## PROBLEM STATEMENT:
Check the three statements below against the thread on RBD deletion times. For each, give yes if it agrees with the thread or no if it does not, and quote the deciding words exactly.
1. In Hammer, the behavior could be duplicated with empty RBDs.
2. The mapping from 1GB RBDs to 1TB RBDs was done with 4MB objects.
3. The writer of the message sent at 2:07 PM had looked through the code.
*** Opening of PROVIDED TEXT ***
I'll concede that I cannot duplicate this in Jewel. When I was seeing this, it was in Hammer and I was 100% able to duplicate it with empty RBDs, RBDs filled with /dev/zero, and RBDs filled with /dev/random. I could duplicate an n^2 time difference in `time rbd rm test`. We mapped it all the way from 1GB RBDs to 1TB RBDs with 1MB objects, and we never found an anomaly. We even mapped it with the same size RBDs using a different order to change the amount of objects the RBD had and it was the exact same scale.
I'll stop saying it now as it seems to have been addressed.
On Fri, Jun 30, 2017 at 5:14 PM Gregory Farnum <gfarnum@xxxxxxxxxx> wrote:
On Fri, Jun 30, 2017 at 2:07 PM, David Turner <drakonstein@xxxxxxxxx> wrote:
> That comes from using Ceph. I've just done lots of deleting of large
> amounts of data and paid attention to how long things took to delete. If
> you don't believe me, I gave steps that you responded to to duplicate it. I
> haven't asked a Ceph dev or bothered to look through the code, but every
> time I delete something it seems to match the pattern. A very prominent
> time comes to mind where a 1TB volume took about 1 hour to delete and a 4 TB
> volume took about 16 hours to delete. It was incredibly obnoxious as I had
> almost 1PB of RBDs to clean up and every single one matched this pattern of
> n^2.
*** Close of PROVIDED TEXT ***
*** Opening of DATA PROVIDED ***
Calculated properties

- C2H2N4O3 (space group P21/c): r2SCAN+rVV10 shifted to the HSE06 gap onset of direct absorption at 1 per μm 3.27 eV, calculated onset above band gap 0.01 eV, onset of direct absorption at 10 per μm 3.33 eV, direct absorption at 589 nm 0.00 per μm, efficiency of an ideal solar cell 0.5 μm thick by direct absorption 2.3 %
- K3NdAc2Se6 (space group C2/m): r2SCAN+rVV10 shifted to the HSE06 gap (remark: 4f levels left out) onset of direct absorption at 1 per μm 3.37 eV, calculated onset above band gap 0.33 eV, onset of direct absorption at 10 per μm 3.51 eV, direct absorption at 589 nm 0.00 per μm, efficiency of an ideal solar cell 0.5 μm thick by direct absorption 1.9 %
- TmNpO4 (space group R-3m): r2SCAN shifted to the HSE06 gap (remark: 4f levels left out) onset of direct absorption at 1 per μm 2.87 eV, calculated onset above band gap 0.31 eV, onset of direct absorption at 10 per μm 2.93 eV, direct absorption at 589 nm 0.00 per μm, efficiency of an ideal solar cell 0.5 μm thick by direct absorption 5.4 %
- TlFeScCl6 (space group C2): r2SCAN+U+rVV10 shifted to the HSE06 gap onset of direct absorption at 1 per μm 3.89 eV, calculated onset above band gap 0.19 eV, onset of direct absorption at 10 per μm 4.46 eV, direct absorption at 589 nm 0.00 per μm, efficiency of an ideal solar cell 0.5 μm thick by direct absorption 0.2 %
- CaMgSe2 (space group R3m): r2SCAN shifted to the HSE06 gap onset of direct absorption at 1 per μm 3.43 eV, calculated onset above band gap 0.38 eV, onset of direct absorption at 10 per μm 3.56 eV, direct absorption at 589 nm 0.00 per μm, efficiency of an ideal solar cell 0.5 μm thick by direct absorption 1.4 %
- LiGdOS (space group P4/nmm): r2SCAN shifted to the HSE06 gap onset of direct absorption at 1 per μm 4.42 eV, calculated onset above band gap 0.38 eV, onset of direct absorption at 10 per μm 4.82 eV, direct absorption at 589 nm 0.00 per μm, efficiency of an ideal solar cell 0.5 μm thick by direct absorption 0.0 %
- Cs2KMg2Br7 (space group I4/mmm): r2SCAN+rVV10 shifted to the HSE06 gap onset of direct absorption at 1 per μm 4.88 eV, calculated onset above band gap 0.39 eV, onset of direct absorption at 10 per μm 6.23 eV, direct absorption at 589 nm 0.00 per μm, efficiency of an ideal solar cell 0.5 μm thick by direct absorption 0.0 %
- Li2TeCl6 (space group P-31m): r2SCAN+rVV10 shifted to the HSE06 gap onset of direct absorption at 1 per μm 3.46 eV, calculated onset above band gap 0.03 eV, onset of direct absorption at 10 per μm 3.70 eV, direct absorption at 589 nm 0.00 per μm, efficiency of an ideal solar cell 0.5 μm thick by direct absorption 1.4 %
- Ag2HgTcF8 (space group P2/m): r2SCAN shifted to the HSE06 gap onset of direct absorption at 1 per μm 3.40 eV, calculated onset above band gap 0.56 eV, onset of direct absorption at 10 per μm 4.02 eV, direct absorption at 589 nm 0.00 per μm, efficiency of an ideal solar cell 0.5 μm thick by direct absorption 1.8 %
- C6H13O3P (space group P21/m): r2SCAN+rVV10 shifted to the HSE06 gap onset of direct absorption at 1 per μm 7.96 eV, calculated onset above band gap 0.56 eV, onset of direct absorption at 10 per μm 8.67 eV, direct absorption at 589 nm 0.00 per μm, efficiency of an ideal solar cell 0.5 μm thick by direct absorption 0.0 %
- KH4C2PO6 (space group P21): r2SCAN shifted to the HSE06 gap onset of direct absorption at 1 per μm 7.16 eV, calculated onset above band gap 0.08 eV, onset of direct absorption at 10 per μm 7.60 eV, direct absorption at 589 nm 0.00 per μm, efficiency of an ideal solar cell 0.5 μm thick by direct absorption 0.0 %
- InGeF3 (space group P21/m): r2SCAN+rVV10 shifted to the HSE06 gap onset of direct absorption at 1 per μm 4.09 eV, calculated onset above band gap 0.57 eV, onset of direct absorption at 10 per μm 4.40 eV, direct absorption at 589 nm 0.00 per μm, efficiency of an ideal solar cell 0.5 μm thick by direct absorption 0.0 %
*** Close of DATA PROVIDED ***
## ANSWER SECTION:
1. Yes: "it was in Hammer and I was 100% able to duplicate it with empty RBDs"
2. No: "from 1GB RBDs to 1TB RBDs with 1MB objects"
3. No: "haven't asked a Ceph dev or bothered to look through the code"